I've pushed an update doing this (https://github.com/matms/Ripes/commit/ef0788d03e0b96c365561091ab1ea0d8a44d46dd). Some refactoring may still be needed, but I would like feedback on whether it is worth changing any of the existing code. In particular, I attempted to change instructionsRetired handling, but I ran into the issue that stageInfo tells us at best what is in WB right now, not what just left WB, so attempting to keep track of this in ProcessorTab would produce a change in behaviour (the count would be 1 higher than with the current method). Perhaps I could have ProcessorTab cache the last retired instruction's info, but I wonder if this is the best design choice.

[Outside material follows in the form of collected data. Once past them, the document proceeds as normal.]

| crystal | symmetry | system | theory | remark | result |
|---|---|---|---|---|---|
| AlGa3Mg2O8 | R3m | (0001) plane strained biaxially by -0.75% | DFT-PBEsol | - | strain-induced change in total energy 1.370 meV per atom; average in-plane normal stress (+ tensile, − compressive) -2.922 GPa |
| Sn2SiGe5 | Cm | (001) plane strained biaxially by +3% | DFT-HSE06 | - | strain-induced change in total energy 19.95 meV per atom; average in-plane normal stress (+ tensile, − compressive) 3.669 GPa |
| Sn2LiI5 | C2 | [100] axis strained uniaxially by +2% | mBEEF | doubtful: the cell may not be fully relaxed | strain-induced change in total energy 0.191 meV per atom |
| chalcopyrite copper thiogallate | I-42d | (001) plane strained biaxially by -0.75% | DFT-PBEsol | - | strain-induced change in total energy 0.675 meV per atom; average in-plane normal stress (+ tensile, − compressive) -0.793 GPa |
| ZnIrBa2N | P4/mmm | [110] axis strained uniaxially by -1% | MACE-MPA-0 (machine-learned potential) | - | strain-induced change in total energy 0.147 meV per atom; axial stress under uniaxial loading (tensile positive) -0.174 GPa |
| K4FrBr5 | Immm | [010] axis strained uniaxially by +1.2% | DFT-r2SCAN | - | strain-induced change in total energy 0.546 meV per atom; axial stress under uniaxial loading (tensile positive) 0.358 GPa |
| kesterite copper zinc tin selenide | I-4 | (100) plane strained biaxially by +1% | DFT-PBEsol | - | strain-induced change in total energy 0.958 meV per atom; average in-plane normal stress (+ tensile, − compressive) 0.680 GPa |
| Al4InSb5 | I-4m2 | (001) plane strained biaxially by -0.8% | DFT (LDA) | - | strain-induced change in total energy 0.985 meV per atom; average in-plane normal stress (+ tensile, − compressive) -0.681 GPa |
| cooperite (platinous sulfide) | - | +0.75% [001]/[100] shear strain | PET-OMat-S (machine-learned potential) | - | strain-induced change in total energy 0.129 meV per atom; shear stress σs 0.262 GPa |
| VCu2RbS4 | Ama2 | +4.5% [100]/[010] shear strain | DFT-PBEsol | - | strain-induced change in total energy 0.675 meV per atom; shear stress σs 0.227 GPa |
| Sn4Cu3 | C2/m | +3.38% [100]/[010] shear strain | PET-OMat-S (machine-learned potential) | - | strain-induced change in total energy 1.447 meV per atom; shear stress σs 0.663 GPa |
| ZnHg2Cd2Se5 | Cm | (001) plane strained biaxially by +1.5% | PET-OMAD-S (machine-learned potential) | - | strain-induced change in total energy 2.202 meV per atom; average in-plane normal stress (+ tensile, − compressive) 0.864 GPa |
| HgBe3Te4 | P-43m | (110) biaxial strain, ε∥ = +3%, ε⊥ = 0 | DFT (LDA) | - | strain-induced change in total energy 18.02 meV per atom; average in-plane normal stress (+ tensile, − compressive) 3.728 GPa |
| Hf3S3SeTe2 | P31m | +1.12% shear strain between [11-20] and [0001] | rVV10 | - | strain-induced change in total energy 0.096 meV per atom; shear stress σs 0.103 GPa |
| TlKSeS | Ima2 | [010] axis strained uniaxially by +0.75% | MS-PBEl | - | strain-induced change in total energy 0.094 meV per atom; axial stress under uniaxial loading (tensile positive) 0.183 GPa |
| Si3GeTe4I4 | P1 | (010) biaxial strain, ε∥ = -2.25%, ε⊥ = 0 | rVV10 | - | strain-induced change in total energy 5.513 meV per atom; average in-plane normal stress (+ tensile, − compressive) -1.194 GPa |
| AgPd2Sr2 | Immm | +2.25% [010]/[100] shear strain | MACE-MPA-0 (machine-learned potential) | - | strain-induced change in total energy 1.166 meV per atom; shear stress σs 0.662 GPa |
| Cr2Co | Fd-3m | -0.5% biaxial strain in the (111) plane | MEAM (force field) | - | strain-induced change in total energy 1.435 meV per atom; average in-plane normal stress (+ tensile, − compressive) -3.620 GPa |
| Al2Pd | Fm-3m | +2.25% [110]/[001] shear strain | EAM (force field) | - | strain-induced change in total energy -1.265 meV per atom; shear stress σs -0.961 GPa |
| MgZnO2 | P-4m2 | +2% biaxial strain in the (001) plane, other dimensions held | vdW-DF-C09 | - | strain-induced change in total energy 7.787 meV per atom; average in-plane normal stress (+ tensile, − compressive) 5.064 GPa |
| normal spinel magnesium aluminium oxide | - | [111] axis strained uniaxially by -3% | DFT-PBEsol | - | strain-induced change in total energy 9.606 meV per atom; axial stress under uniaxial loading (tensile positive) -10.46 GPa |
| 15R-zinc monosulfide | - | (0001) plane strained biaxially by +0.8% | PET-OMAD-S (machine-learned potential) | - | strain-induced change in total energy 1.161 meV per atom; average in-plane normal stress (+ tensile, − compressive) 1.188 GPa |
| SiGe | P-3m1 | (0001) plane strained biaxially by -0.75% | Tersoff (force field) | - | strain-induced change in total energy 1.513 meV per atom; average in-plane normal stress (+ tensile, − compressive) -1.535 GPa |
| TiHf2S6 | P-3m1 | (0001) plane strained biaxially by -2% | r²SCAN+D3(BJ) | - | strain-induced change in total energy 9.881 meV per atom; average in-plane normal stress (+ tensile, − compressive) -3.837 GPa |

Yea, the complexity lies in how to design the measurement in such a way as that it is generic and works with whatever is provided in the interface. In general, the UI should be agnostic about processor implementation. If this seems to be impossible while trying to develop, then that is probably an indicator of the processor interface lacking something.
In any case, please do submit your code as a PR - it's a bit easier to work through the review in that manner. Also, please keep the implementation of flush/stall counters and modifying existing logic in separate PRs so things are in a manageable, reviewable, and atomic scope!